**What you should do**
According to the text on Kindred Spirits, which plant supplies the rigid fibre that Delissa Walker uses to weave dilly bags?
---------- Text under study
Kindred Spirits
By Joan Bruce, Specialist Librarian, Queensland Memory | 27 October 2021
Kindred Spirits: Plants and People is a companion to State Library’s Entwined exhibition.

Author Shannon Brett utilises items from State Library's collection while also sharing the stories of First Nations peoples in Queensland, who proudly continue their traditions alongside their kindred spirits: plants.
Included is Delissa Walker, a Kuku Yalanji woman who continues the ancient cultural practice of weaving dilly bags with the rigid fibre of the black palm tree (Normanbya normanbyi). She was taught by her grandmother Ngadijina Wilma Walker.

Shannon Brett, Delissa Walker and Kakan, (Black Palm Dilly Bags), 2017

Rhonda Brim, featured in Kindred Spirits, displaying her baskets at the Laura Aboriginal Dance Festival, 2009.
The powerful story of the Banji or Bunya pine (Araucaria bidwillii) is told by Jinibara Elder BJ Murphy, who explains its significance to his people.


Brett also touches on the catastrophic impact European colonisation has made on the Queensland's environment.

Mangroves growing on the beach, North Queensland, 1984
Throughout the book, Shannon Brett reminds us that “We need to work together to allow ourselves a period of recovery and also one of ecological restoration.. to repair the severed links between people and plants.”

Shannon Brett is a descendant of the Wakka Wakka, Butchulla and Gurang Gurang peoples of southern Queensland. They are an artist and independent curator, writer, trainer and arts manager.
--------------------
---------- Supplied entries
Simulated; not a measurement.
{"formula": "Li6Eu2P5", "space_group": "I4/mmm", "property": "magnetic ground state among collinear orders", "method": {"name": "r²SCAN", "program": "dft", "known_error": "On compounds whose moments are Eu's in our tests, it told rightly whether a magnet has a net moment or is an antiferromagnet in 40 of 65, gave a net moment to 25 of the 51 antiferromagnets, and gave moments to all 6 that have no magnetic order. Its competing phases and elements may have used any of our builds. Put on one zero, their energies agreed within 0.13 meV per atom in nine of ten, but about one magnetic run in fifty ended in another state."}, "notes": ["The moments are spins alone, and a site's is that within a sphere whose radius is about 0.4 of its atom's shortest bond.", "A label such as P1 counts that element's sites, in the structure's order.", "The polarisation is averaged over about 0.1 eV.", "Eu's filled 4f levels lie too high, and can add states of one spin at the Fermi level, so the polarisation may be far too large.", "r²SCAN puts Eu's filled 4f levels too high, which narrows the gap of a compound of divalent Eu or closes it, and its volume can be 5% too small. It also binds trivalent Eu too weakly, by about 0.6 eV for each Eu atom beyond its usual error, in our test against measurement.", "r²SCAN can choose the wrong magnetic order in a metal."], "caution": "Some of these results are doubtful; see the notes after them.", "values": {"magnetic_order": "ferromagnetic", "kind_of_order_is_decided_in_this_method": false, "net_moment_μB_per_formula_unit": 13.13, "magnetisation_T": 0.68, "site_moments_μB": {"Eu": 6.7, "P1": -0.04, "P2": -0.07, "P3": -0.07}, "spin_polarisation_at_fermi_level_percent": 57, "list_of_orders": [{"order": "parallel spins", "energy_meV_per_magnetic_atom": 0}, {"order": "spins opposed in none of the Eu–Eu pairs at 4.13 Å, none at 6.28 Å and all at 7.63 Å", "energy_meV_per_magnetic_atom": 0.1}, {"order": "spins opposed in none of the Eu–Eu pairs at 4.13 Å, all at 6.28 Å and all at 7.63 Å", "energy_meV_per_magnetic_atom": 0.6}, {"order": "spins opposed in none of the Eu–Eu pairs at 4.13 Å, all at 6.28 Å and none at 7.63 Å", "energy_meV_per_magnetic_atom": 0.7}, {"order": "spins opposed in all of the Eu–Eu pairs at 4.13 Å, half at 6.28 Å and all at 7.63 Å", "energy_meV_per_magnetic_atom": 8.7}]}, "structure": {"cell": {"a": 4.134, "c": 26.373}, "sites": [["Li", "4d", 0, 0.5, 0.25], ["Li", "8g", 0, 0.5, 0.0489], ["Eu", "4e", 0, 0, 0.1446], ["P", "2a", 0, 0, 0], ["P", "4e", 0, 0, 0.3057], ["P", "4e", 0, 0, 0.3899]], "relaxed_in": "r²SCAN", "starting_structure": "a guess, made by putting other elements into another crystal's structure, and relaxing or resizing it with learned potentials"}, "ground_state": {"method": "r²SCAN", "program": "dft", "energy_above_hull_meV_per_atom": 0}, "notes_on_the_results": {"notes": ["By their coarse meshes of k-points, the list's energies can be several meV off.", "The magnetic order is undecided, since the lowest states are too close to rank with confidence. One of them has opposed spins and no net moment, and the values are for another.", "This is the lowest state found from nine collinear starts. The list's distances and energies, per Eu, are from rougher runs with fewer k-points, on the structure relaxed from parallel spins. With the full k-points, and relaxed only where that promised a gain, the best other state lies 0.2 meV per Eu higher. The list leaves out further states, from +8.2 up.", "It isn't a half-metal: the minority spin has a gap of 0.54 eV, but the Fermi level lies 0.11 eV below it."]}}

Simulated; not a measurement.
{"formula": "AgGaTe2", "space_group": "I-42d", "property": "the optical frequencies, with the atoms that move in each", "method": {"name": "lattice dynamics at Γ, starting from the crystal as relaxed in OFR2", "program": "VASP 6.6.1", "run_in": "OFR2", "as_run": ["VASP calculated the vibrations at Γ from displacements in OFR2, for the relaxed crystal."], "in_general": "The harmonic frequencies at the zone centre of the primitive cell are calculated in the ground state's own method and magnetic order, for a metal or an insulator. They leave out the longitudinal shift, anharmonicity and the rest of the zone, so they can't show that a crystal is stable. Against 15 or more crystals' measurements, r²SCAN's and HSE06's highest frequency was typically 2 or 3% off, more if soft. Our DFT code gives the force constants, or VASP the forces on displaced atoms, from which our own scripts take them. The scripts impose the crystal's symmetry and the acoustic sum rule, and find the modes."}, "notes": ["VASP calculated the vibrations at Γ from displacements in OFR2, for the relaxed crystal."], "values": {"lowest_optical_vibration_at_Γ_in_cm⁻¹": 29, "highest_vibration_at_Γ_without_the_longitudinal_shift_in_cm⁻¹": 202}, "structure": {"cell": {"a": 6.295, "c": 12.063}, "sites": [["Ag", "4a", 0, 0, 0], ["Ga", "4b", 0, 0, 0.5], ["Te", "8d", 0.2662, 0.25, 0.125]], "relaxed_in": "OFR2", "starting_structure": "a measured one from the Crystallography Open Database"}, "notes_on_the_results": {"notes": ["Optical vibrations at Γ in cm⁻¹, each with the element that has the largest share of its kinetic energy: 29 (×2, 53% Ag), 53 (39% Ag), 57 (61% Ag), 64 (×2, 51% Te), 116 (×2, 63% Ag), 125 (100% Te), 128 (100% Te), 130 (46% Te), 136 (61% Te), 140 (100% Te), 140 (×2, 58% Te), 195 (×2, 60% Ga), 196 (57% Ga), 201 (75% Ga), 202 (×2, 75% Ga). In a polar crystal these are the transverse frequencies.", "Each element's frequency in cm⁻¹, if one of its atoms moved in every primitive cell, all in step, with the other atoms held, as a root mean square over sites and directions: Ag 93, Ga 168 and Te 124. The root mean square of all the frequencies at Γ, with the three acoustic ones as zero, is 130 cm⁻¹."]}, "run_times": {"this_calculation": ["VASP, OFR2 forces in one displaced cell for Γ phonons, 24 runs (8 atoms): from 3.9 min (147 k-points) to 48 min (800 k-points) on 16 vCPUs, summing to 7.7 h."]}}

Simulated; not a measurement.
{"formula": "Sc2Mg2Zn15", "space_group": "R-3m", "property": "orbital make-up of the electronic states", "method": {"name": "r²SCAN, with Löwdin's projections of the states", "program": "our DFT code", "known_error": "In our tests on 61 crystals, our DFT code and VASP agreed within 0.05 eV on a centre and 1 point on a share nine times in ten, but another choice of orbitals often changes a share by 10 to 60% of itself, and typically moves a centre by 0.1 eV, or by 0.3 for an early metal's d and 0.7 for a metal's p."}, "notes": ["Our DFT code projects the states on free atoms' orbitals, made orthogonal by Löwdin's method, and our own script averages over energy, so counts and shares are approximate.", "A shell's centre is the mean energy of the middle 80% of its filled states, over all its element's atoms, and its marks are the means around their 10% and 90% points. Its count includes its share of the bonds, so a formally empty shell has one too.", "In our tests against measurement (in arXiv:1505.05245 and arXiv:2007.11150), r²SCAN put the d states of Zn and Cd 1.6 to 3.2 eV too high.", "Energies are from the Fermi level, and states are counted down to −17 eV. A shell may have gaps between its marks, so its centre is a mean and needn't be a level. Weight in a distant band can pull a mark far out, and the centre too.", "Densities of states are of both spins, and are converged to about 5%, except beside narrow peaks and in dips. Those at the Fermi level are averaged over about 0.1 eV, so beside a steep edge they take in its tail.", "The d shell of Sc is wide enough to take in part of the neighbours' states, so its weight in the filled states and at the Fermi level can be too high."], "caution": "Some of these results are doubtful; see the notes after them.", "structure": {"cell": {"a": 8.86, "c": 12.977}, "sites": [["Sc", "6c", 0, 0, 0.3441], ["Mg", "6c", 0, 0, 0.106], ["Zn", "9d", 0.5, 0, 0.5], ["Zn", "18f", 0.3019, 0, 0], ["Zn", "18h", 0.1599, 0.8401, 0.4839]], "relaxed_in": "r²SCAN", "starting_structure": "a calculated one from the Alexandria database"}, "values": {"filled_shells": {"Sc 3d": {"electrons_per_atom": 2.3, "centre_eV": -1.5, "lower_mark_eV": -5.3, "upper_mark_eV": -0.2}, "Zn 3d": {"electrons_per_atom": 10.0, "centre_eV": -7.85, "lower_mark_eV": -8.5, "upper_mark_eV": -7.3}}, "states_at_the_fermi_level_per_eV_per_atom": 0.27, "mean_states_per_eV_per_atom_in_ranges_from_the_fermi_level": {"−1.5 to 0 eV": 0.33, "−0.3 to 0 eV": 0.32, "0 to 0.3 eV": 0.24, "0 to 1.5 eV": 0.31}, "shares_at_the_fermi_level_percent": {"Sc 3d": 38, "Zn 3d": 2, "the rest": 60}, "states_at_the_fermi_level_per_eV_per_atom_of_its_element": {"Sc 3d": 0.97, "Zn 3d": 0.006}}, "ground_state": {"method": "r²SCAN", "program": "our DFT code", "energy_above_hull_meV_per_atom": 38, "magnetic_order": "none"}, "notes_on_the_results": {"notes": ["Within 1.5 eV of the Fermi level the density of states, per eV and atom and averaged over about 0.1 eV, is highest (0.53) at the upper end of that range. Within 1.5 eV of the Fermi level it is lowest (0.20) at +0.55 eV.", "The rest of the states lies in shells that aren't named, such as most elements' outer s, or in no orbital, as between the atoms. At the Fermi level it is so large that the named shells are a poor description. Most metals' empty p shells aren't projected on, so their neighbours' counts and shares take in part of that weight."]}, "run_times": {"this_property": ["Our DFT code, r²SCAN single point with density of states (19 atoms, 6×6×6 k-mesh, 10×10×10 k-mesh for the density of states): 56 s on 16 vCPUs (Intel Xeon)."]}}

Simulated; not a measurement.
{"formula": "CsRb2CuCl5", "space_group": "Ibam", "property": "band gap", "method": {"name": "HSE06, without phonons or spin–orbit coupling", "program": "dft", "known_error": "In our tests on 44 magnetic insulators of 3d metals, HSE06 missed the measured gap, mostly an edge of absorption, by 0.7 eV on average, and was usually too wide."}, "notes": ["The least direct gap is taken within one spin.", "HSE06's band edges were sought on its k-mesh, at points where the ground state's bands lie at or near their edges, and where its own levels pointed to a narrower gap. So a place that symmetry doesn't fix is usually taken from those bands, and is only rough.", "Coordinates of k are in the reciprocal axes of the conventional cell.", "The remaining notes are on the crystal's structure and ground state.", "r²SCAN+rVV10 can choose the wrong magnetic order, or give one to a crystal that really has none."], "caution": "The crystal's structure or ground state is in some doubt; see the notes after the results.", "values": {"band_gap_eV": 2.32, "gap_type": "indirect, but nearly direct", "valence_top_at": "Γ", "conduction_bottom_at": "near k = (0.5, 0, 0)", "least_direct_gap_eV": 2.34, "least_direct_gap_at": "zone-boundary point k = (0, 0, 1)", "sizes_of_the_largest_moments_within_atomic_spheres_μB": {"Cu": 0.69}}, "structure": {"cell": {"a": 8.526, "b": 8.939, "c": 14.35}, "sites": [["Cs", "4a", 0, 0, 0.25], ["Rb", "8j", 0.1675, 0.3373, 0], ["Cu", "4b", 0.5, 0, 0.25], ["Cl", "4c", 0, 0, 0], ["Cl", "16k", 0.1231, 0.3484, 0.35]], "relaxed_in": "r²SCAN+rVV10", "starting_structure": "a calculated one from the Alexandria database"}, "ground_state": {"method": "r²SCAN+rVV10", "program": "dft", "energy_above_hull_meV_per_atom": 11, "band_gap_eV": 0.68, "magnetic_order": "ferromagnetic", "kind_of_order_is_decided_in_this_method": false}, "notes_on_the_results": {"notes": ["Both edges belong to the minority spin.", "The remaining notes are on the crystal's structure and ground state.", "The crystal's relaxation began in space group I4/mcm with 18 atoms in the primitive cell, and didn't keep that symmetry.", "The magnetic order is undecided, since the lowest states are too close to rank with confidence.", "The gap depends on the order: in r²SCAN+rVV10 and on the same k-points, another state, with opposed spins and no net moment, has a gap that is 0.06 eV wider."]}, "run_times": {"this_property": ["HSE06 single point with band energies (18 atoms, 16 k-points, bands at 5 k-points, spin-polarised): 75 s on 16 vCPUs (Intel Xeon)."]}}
--------------------
---------- Supplied entries
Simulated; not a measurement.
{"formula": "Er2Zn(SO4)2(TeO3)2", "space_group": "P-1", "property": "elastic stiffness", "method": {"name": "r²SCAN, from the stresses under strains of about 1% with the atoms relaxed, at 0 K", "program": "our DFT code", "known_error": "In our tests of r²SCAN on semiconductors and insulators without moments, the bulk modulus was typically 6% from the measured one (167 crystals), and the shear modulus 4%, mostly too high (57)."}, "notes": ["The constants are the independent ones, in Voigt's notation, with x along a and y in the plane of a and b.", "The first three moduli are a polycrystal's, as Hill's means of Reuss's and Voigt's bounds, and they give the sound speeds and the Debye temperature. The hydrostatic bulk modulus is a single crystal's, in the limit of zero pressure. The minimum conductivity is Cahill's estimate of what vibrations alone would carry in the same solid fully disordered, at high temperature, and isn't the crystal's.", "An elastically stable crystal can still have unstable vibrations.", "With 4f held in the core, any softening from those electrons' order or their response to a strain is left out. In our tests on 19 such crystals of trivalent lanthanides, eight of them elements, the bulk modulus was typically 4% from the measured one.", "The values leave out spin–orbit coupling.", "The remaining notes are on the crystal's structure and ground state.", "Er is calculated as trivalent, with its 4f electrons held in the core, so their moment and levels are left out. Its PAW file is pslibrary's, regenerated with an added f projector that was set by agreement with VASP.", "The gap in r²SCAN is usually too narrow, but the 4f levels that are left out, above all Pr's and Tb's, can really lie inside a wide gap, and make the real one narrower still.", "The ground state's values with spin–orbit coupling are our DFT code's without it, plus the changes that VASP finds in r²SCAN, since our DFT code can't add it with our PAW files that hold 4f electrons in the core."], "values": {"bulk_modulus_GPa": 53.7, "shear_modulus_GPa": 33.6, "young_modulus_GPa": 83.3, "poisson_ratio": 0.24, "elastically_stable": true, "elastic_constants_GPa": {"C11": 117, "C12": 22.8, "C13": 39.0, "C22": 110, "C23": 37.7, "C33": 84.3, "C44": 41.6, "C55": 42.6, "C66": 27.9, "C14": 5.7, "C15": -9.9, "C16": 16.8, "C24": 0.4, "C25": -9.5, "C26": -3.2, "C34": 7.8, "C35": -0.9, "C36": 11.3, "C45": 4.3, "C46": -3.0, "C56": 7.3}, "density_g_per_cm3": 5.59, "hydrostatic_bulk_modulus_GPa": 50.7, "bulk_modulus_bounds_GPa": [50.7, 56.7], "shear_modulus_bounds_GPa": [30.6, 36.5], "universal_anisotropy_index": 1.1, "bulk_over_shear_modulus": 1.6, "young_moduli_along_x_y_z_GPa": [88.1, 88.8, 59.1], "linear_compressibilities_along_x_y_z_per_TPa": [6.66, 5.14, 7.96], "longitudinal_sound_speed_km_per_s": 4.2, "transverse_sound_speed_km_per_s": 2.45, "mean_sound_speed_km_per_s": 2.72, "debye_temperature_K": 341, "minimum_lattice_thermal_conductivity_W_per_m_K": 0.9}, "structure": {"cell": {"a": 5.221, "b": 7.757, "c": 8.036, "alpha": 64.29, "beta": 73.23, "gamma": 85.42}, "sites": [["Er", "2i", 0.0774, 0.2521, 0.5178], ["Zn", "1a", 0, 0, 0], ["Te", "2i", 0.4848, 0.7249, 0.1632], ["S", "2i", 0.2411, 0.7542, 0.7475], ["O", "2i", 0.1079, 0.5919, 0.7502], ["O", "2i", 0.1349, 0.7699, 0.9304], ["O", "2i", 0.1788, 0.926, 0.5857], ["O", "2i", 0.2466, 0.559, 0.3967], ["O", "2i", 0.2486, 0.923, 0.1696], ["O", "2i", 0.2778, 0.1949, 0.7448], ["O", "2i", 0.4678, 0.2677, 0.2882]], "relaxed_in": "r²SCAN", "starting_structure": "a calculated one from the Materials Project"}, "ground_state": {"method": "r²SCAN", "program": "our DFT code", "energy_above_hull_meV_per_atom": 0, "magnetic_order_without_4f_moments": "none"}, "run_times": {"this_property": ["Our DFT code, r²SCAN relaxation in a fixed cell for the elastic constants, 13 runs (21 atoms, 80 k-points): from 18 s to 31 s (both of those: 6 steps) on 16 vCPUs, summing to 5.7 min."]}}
--------------------
**Response for this exercise**
The black palm tree (Normanbya normanbyi).